Zucchini Galette

Recipes

Zucchini Galette

  • SERVES:
    Servings
    4
  • PREP TIME:
    Prep Time
    20
    minutes
  • BAKE TIME:
    Cook Time
    35
    minutes
  • TOTAL TIME:
    Total Time
    55
    minutes

ingredients

  • ½ Package Tenderflake Puff Pastry block thawed
  • ¼ cup white onion thinly sliced
  • ½ small fennel bulb cut in half and thinly sliced (reserve fronds for garnish)
  • 5 cloves of garlic thinly sliced
  • 1 tsp. fennel seed
  • 2 tbsp. olive oil
  • ¼ tsp. Each, Salt and pepper
  • 1 each green and yellow zucchini thinly sliced into ¼ inch rounds
  • Juice and zest of 1 small lemon
  • 3 tbsp. fresh thyme chopped
  • ½ cup goat cheese
  • 1 egg yolkn (for coating)
  • 1 tbsp. milk (for coating)
  • 2 tsp. chili flakes (optional)

directions

  1. Pre-heat oven to 400F (204C).
  2. In a medium bowl, toss together fennel, onion, garlic, 1 tbsp. olive oil and fennel seeds; season with salt and pepper. Spread vegetables onto a parchment-lined baking sheet and roast for 15 minutes.

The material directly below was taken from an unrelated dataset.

{"formula": "non-crystalline Si₄O₅N₂", "case": "reaction Si-O + HF → Si-F + H-O of one molecule with one Si-O bond, one site picked for a low-lying TS, d(Si–O) = 1.64 Å, ∠Si–O–Si = 125°, attacked Si bound to 3 O + 1 N, leaving O to 2 Si", "xc": "transition-state theory on r2SCAN+rVV10", "remark": "not checked against measurements; a learned potential made the glass; the attacked bond doesn't fully break; no tunnelling or back reaction", "log10 of the attempt frequency in s⁻¹ at 900 °C, including the zero-point energy factor": 13.4}
{"formula": "Zn(CF₃)⁻ + CF₃ dissociation channel of gas-phase Zn(CF₃)₂⁻", "xc": "ωB97M-V//ωB97X-D3(BJ)", "remark": "not checked against measurements", "D(0 K) [eV]": 2.34}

Remove from oven and reduce temperature to 375F (190C).
  3. In a medium bowl, toss together sliced zucchini, lemon juice and zest, 2 tbsp. of thyme and roasted vegetables.
  4. On a lightly floured work surface, use a lightly floured rolling pin to roll puff pastry into a 10-x 12- inch rectangle. Transfer pastry to a parchment-lined baking sheet. (You can re-use previous baking sheet and parchment paper)
  5. Crumble goat cheese onto pastry and pour vegetables over top leaving a 1 1/2-inch border. Gently fold pastry edges over vegetables, pleating to hold it in place. (a little rustic is fine).
  6. In a small bowl whisk together egg yolk and milk and brush pastry edges.
  7. Sprinkle galette with remaining thyme and bake for 30-35 minutes until pastry is golden brown. Garnish with reserved fennel fronds and chili flakes. Slice and serve warm with a drizzle with reserved olive oil.